LA BOÉTIE, ETIENNE DE (1530–1563), French humanist. Born in Sarlat, la Boétie studied law and became counselor to the parlement of Bordeaux. He tried to carry out the tolerant religious policies of the chancellor, Michel de l'Hôpital. La Boétie was apparently a Marrano. In the letter by his closest friend, Montaigne (Works, tr. by D. Frame (1958), 1054), describing his death la Boétie said to the priest who was giving him the last rites, "I protest that as I have been baptized as I have lived, so I want to die in the faith and religion which Moses first planted in Egypt, which the patriarchs then received in Judea, and which, from hand to hand, in the progress of time, has been brought into France," clearly indicating that he wanted to die a Jew.

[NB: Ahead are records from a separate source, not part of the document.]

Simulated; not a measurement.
{"formula": "La2SbO", "space_group": "P4/nmm", "property": "relaxed structure and formation energy", "method": {"name": "r²SCAN+rVV10", "program": "dft"}, "notes": ["A learned potential took the relaxation's first steps, and DFT finished it. No distortion of lower symmetry was looked for, except any that an order of spins or orbitals brings, so the crystal may be unstable against one.", "The values with spin–orbit coupling rest on a further run, with no atom moved. All the others leave it out.", "The hull is built from a list of measured and predicted phases of these elements, in the same method. Most of those were relaxed by a learned potential and then loosely by DFT, which in a few left the potential's cell as it was.", "The states at the Fermi level are averaged over about 0.1 eV.", "A label such as La1 counts that element's sites, in the structure's order.", "The formation energy is relative to double hcp La, rhombohedral Sb and O₂ molecules.", "Our list of phases has no other structure of this formula, so none was compared."], "structure": {"origin_choice": 2, "cell": {"a": 4.708, "c": 9.261}, "sites": [["La", "2a", 0.75, 0.25, 0], ["La", "2c", 0.25, 0.25, 0.345], ["Sb", "2c", 0.25, 0.25, 0.7066], ["O", "2c", 0.25, 0.25, 0.0857]], "relaxed_in": "r²SCAN+rVV10", "before_relaxation": {"source": "a calculated one from the Alexandria database", "space_group": "P4/nmm", "origin_choice": 2, "cell": {"a": 4.737, "c": 9.286}, "sites": [["La", "2a", 0.75, 0.25, 0], ["La", "2c", 0.25, 0.25, 0.3442], ["Sb", "2c", 0.25, 0.25, 0.706], ["O", "2c", 0.25, 0.25, 0.0842]]}}, "values": {"formation_energy_eV_per_atom": -2.365, "energy_above_hull_meV_per_atom": 7, "cohesive_energy_eV_per_atom": 5.89, "band_gap_eV": 0.0, "states_at_fermi_level_per_eV_per_atom": 0.53, "unenhanced_sommerfeld_coefficient_mJ_per_K2_per_mol_of_atoms": 1.24, "density_g_per_cm3": 6.72, "volume_Å3_per_atom": 25.66, "magnetic_order": "none", "formation_energy_with_spin_orbit_eV_per_atom": -2.366, "band_gap_with_spin_orbit_eV": 0.0, "states_at_fermi_level_with_spin_orbit_per_eV_per_atom": 0.53, "dimensions_of_bonding": 3, "is_polar": false, "nearest_neighbours_Å": {"La–O": 2.4, "La–Sb": 3.35}, "neighbours": {"La1": "4 O at 2.48 Å, 8 La (4 at 3.33 and 4 at 3.97 Å) and 4 Sb at 3.59 Å", "La2": "1 O at 2.40 Å, 5 Sb (1 at 3.35 and 4 at 3.36 Å) and 4 La at 3.97 Å", "Sb": "9 La (1 at 3.35, 4 at 3.36 and 4 at 3.59 Å)", "O": "5 La (1 at 2.40 and 4 at 2.48 Å) [OLa₅ square pyramid]"}, "lowest_mixture_of_other_formulas": [{"formula": "La9Sb5O5", "space_group": "P4/n", "share_of_atoms": 0.792, "formation_energy_eV_per_atom": -2.494, "structure_is_from": "the Materials Project"}, {"formula": "La2Sb", "space_group": "I4/mmm", "share_of_atoms": 0.125, "formation_energy_eV_per_atom": -1.091, "structure_is_from": "the Materials Project"}, {"formula": "LaO", "space_group": "Fm-3m", "share_of_atoms": 0.083, "formation_energy_eV_per_atom": -3.13, "structure_is_from": "the Materials Project"}], "energy_above_that_mixture_meV_per_atom": 7}, "notes_on_the_results": {"notes": ["Through its 4 O, La1 shares edges with 4 La, and corners with 8 La (La–O–La 109 to 143°). Through its 1 O, La2 shares corners with 4 La (La–O–La 109°). That count leaves out Sb.", "The relaxed crystal is itself among the listed phases, one from Alexandria.", "No lower state came from starting with parallel spins."], "on_the_method": {"known_error": "On compounds with a large volume per atom in our tests, it missed measured formation enthalpies by 0.06 eV per atom and volumes by 1.7% on average. Its competing phases and elements may have used any of our builds. Put on one zero, their energies agreed within 0.13 meV per atom in nine of ten, but about one magnetic run in fifty ended in another state."}}, "run_times": {"relaxation_and_ground_state": ["The learned potential PET-MAD, first guess at the structure, which DFT may not use (8 atoms): 9 s on 4 vCPUs (AMD EPYC).", "r²SCAN+rVV10 single point, 5 runs (8 atoms): from 10 s (192 k-points, light settings) to 18 s (192 k-points, spin-polarised, light settings) on 4 vCPUs (AMD EPYC), summing to 77 s.", "r²SCAN+rVV10 relaxation (8 atoms, 192 k-points, 6 steps): 8 s on 16 vCPUs (AMD EPYC).", "r²SCAN+rVV10 single point with band energies (8 atoms, 216 k-points, bands at 121 k-points): 9 s on 16 vCPUs (AMD EPYC).", "r²SCAN+rVV10 single point with density of states (8 atoms, 108 k-points, 864-point k-mesh for the density of states): 16 s on 4 vCPUs (AMD EPYC).", "r²SCAN+rVV10+SOC single point with density of states (8 atoms, 108 k-points, 864-point k-mesh for the density of states): 22 s on 16 vCPUs (AMD EPYC).", "Together these used 17 vCPU-minutes."]}}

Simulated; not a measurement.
{"formula": "GeAs4Se8", "space_group": "F-43m", "property": "vacancy", "of": {"defect": "Se vacancy", "site": ["Se", "16e", 0.1243, 0.1243, 0.1243], "charge": 0}, "method": {"name": "r²SCAN+rVV10 supercell, relaxed in a fixed cell", "program": "dft", "known_error": "In 25 pure metals the vacancy's energy was 0.3 eV from the measured one on average and up to 1.1 eV off, and five vacancies other than O's in compounds with a gap were 0.2 to 1.1 eV too low; no alloy or metallic compound was checked, and of magnetic compounds only two oxides, whose O vacancies were 0.3 and 0.9 eV too high."}, "notes": ["It is in a supercell of 65 atoms that repeats every 11.0 Å.", "In the compound the chemical potential of Se is at most its element's, and wherever it is lower, the vacancy costs less by as much.", "Only the neutral defect was calculated, though in a crystal with a gap a charged one may cost less.", "An element's sites are numbered in the order in which the structure lists them."], "caution": "The crystal's structure or ground state is in some doubt; see the notes after the results.", "structure": {"cell": {"a": 10.975}, "sites": [["Ge", "4a", 0, 0, 0], ["As", "16e", 0.3858, 0.3858, 0.3858], ["Se", "16e", 0.1243, 0.1243, 0.1243], ["Se", "16e", 0.6191, 0.6191, 0.6191]], "relaxed_in": "r²SCAN+rVV10", "starting_structure": "a calculated one from the Open Quantum Materials Database"}, "values": {"formation_energy_with_its_atom_put_in_its_element_eV": 0.83, "the_same_with_no_atom_moved_eV": 1.72, "element_as": "trigonal Se (space group P3_121)", "change_of_net_moment_muB": 0.0}, "ground_state": {"method": "r²SCAN+rVV10", "program": "dft", "energy_above_hull_meV_per_atom": 47, "magnetic_order": "none"}, "notes_on_the_results": {"notes": ["Of the sites that DFT relaxed, the cheapest is Se1.", "Relaxing moves the nearest atom, Ge, by 0.78 Å inwards.", "The crystal's gap in r²SCAN+rVV10 is 0.55 eV, and the vacancy leaves no level deep in it, and no free electrons or holes. Its filled levels lie in the valence band or near it, so any electrons that it frees lie that low, which doesn't rule out a deep donor.", "One As lies 8.9 Å away, about as far as the supercell reaches, yet its bond to one Se, which is 6.7 Å from the defect, goes from 2.87 to 2.71 Å. So the distortion may be that of the defect and its copies together, and a lone one's may differ. A learned potential (PET-OMat) gave DFT its first guesses. It also pushed the atoms around this vacancy to look for other minima, and the lowest that it reached in that way led DFT to a higher form. From the undistorted crystal, DFT reached the same energy. Also relaxed: Se1 from a pushed guess, 0.21 eV higher (its largest move is Ge's 2.10 Å and its shortest new contact is As–Se at 2.45 Å); Se2 from its first guess, 0.39 eV higher (its largest move is As's 0.45 Å and its shortest new contact is As–Se at 2.45 Å); Se2 from a pushed guess, 0.43 eV higher (its largest move is As's 0.45 Å and its shortest new contact is As–Se at 2.47 Å).", "The remaining notes are on the crystal's structure and ground state.", "At its size, the gap in r²SCAN+rVV10 is typically 20 to 40% too narrow, by our tests, and can be under half the real one."]}, "run_times": {"this_property": ["The learned potential PET-OMat, relaxations of a supercell with a vacancy (64 atoms, 2 defect positions): 56 s on 16 vCPUs (AMD EPYC).", "r²SCAN+rVV10 relaxation in a fixed cell, 7 runs (3×3×3 k-mesh): from 4.5 min (65 atoms, 8 steps) to 11 min (64 atoms, 17 steps) on 16 vCPUs (AMD EPYC), summing to 46 min.", "r²SCAN+rVV10 single point, 15 runs (64 atoms): from 1.7 min (3×3×3 k-mesh) to 3.6 min (3×3×3 k-mesh, spin-polarised) on 16 vCPUs (AMD EPYC), summing to 44 min.", "r²SCAN+rVV10 single point, 2 runs (13 atoms): 22 s (135 k-points) and 34 s (225 k-points) on 4 vCPUs (AMD EPYC).", "Together these used 24 vCPU-hours.", "Its runs, timed or not, include those on the perfect crystal, but not any shared ones behind its element's energy."]}}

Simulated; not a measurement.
{"formula": "PdTiO4", "space_group": "Cmmm", "property": "relaxed structure and formation energy", "method": {"name": "r²SCAN", "program": "dft", "known_error": "On oxides and halides in our tests, it missed measured formation enthalpies by 0.07 eV per atom and volumes by 1% on average. Its competing phases and elements may have used one too. Put on one zero, their energies agreed within 0.13 meV per atom in nine of ten, but about one magnetic run in fifty ended in another state."}, "notes": ["A learned potential took the relaxation's first steps, and DFT finished it. No distortion of lower symmetry was looked for, except any that an order of spins or orbitals brings, so the crystal may be unstable against one.", "The hull is built from a list of measured and predicted phases of these elements, in the same method. Most of those were relaxed by a learned potential and then loosely by DFT, which in a few left the potential's cell as it was.", "In our tests the cohesive energies of 22 transition metals missed by 0.4 eV per atom on average, and a compound carries its elements' errors in proportion.", "A label such as O1 counts that element's sites, in the structure's order.", "The formation energy is relative to fcc Pd (ferromagnetic in r²SCAN, unlike the real metal; the moments lower that metal by about 10 meV per Pd atom), ω-Ti (lower in r²SCAN than its usual form) and O₂ molecules.", "Our list of phases has no other structure of this formula, so none was compared."], "caution": "Some of these results are doubtful; see the notes after them.", "structure": {"cell": {"a": 6.418, "b": 6.478, "c": 3.035}, "sites": [["Pd", "2a", 0, 0, 0], ["Ti", "2c", 0.5, 0, 0.5], ["O", "4g", 0.3089, 0, 0], ["O", "4j", 0, 0.1965, 0.5]], "relaxed_in": "r²SCAN", "before_relaxation": {"source": "a calculated one from the Open Quantum Materials Database", "space_group": "Cmmm", "cell": {"a": 6.415, "b": 6.488, "c": 3.065}, "sites": [["Pd", "2a", 0, 0, 0], ["Ti", "2c", 0.5, 0, 0.5], ["O", "4g", 0.3095, 0, 0], ["O", "4j", 0, 0.1969, 0.5]]}}, "values": {"formation_energy_eV_per_atom": -1.861, "energy_above_hull_meV_per_atom": 26, "cohesive_energy_eV_per_atom": 5.22, "band_gap_eV": 0.0, "states_at_fermi_level_per_eV_per_atom": 0.019, "unenhanced_sommerfeld_coefficient_mJ_per_K2_per_mol_of_atoms": 0.04, "density_g_per_cm3": 5.74, "volume_Å3_per_atom": 10.52, "magnetic_order": "none", "dimensions_of_bonding": 3, "is_polar": false, "nearest_neighbours_Å": {"Ti–O": 1.95, "Pd–O": 1.98}, "neighbours": {"Pd": "6 O at 1.98 Å [PdO₆ octahedron, angles 80 to 100°]", "Ti": "6 O (4 at 1.95 and 2 at 1.97 Å) [TiO₆ octahedron, angles 78 to 102°]", "O1": "2 Ti at 1.95 Å and 1 Pd at 1.98 Å", "O2": "1 Ti at 1.97 Å and 2 Pd at 1.98 Å"}, "shortest_distances_of_other_pairs_Å": {"Pd–Pd": 3.04, "Ti–Ti": 3.04, "Pd–Ti": 3.55}, "lowest_mixture_of_other_formulas": [{"formula": "PdO2", "space_group": "Pnnm", "share_of_atoms": 0.5, "formation_energy_eV_per_atom": -0.449, "structure_is_by_analogy": true}, {"formula": "TiO2", "space_group": "I4_1/amd", "share_of_atoms": 0.5, "formation_energy_eV_per_atom": -3.326, "structure_is_from": "the Materials Project"}], "energy_above_that_mixture_meV_per_atom": 26}, "notes_on_the_results": {"notes": ["The states at the Fermi level are averaged over about 0.1 eV. The mesh of k-points doesn't resolve so few, so they and the Sommerfeld coefficient are only rough.", "Through its 6 O, Pd shares edges with 2 Pd, and corners with 8 Ti. Through its 6 O, Ti shares edges with 2 Ti, and corners with 8 Pd.", "The TiO₂ in the mixture lies 14 meV per atom below its usual form, which is in space group P4_2/mnm (COD 9001681).", "No lower state came from starting with parallel or opposed spins.", "Any gap is under 0.05 eV, as the valence and conduction bands touch or nearly do. They are at most 0.01 eV apart.", "Its bands, in r²SCAN, touch or overlap only slightly, and that functional can close a real gap."]}, "run_times": {"relaxation_and_ground_state": ["The learned potential PET-MAD, first guess at the structure, which DFT may not use (6 atoms): 12 s on 4 vCPUs (Intel Xeon).", "r²SCAN single point, 12 runs: from 5 s (6 atoms, 300 k-points, light settings) to 16 s (12 atoms, 150 k-points, spin-polarised, light settings) on 4 vCPUs (AMD EPYC), summing to 1.9 min.", "r²SCAN relaxation (6 atoms, 576 k-points, 5 steps): 12 s on 4 vCPUs (AMD EPYC).", "r²SCAN single point with band energies, 2 runs (6 atoms, 700 k-points): 6 s (bands at 8 k-points) and 13 s (bands at 504 k-points) on 4 vCPUs (AMD EPYC).", "r²SCAN single point with band energies (6 atoms, 700 k-points, bands at 1,680 k-points): 11 s on 16 vCPUs (AMD EPYC).", "Together these used 13 vCPU-minutes."]}}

La Boétie's most important writing is his Discours de la servitude volontaire, written when he was 16 or 18, first published in a collection entitled Memoires de l'Estat de France (1576), and later together with Montaigne's Essays. It is a plea for human freedom and dignity against the tyranny of rulers, and is the first modern statement of nonviolence as the means of protest. An English translation appeared in 1942 as Anti-dictator. La Boétie was also an important translator of the classics (Plutarch and Xenophon) and one of the first major poets of the French Renaissance, connected with the members of the Pléiade.

bibliography:

C. Paulus, Essai sur La Boétie (1949); V. Lugli, Une amitié illustre: Montaigne et La Boétie (1935); H. Day (M. Dieu), Etienne de la Boétie (Fr., 1939); P. Bonnefon, Etienne de la Boétie, sa vie, ses ouvrages et ses relations avec Montaigne (1888).